And after that, we saw Republican-controlled legislatures across the country drop. hundreds of anti-voting bills. And so when we saw that collective activity happening, we had to go to the federal government and ask for protections.
Hillary Hawley works for Fair Fight Action, an organization working to fight voter suppression around the country. Though literacy tests remain a thing of the past, many states have enacted laws that purge voter rolls in ways that target minorities or have made voting more difficult by closing polling places in largely Black areas. Fair Fight is now working to get legislation such as the John Lewis Voting Rights Act passed in Congress to stop these tactics.

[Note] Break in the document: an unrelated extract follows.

Relaxed structures: C2/m Ga2O3(100) on P-4m2 InGaAs2(100) [zincblende (110)]

4 cells of Ga2O3(100) on 3 of InGaAs2(100), with [001] along [001]; the film is strained by +2.1% and +1.9% in the plane and −2.1% along its normal. The learned potential PET-MAD placed the film on the substrate, for up to three pairs of terminations. DFT then relaxed up to 6 Å on each side of the interface, with the rest of the substrate held and the rest of the film rigid, and the same atoms of each slab alone.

So we started working with Congress basically right out the gate in January 2021 to help ensure that the legislation was drafted in a way that could actually mitigate voter suppression and combat the real attacks that we're seeing in real time. Even though today's laws might be a bit different, they're intended with the same, you know, outcome in mind, to make it harder for Black people to vote, to make sure that African Americans don't have equal standing of one man, one vote in the democracy in order to ensure more white control over our political systems. I think it's important to learn about Reconstruction in American history because that was the moment, I think, Where our democracy held the most promise for every single person, at least every single male in the history of the United States of America, regardless of race.
And I think that if we are to ever really fulfill that promise, then people need to understand the history of voting rights and voting right laws in the reconstruction era.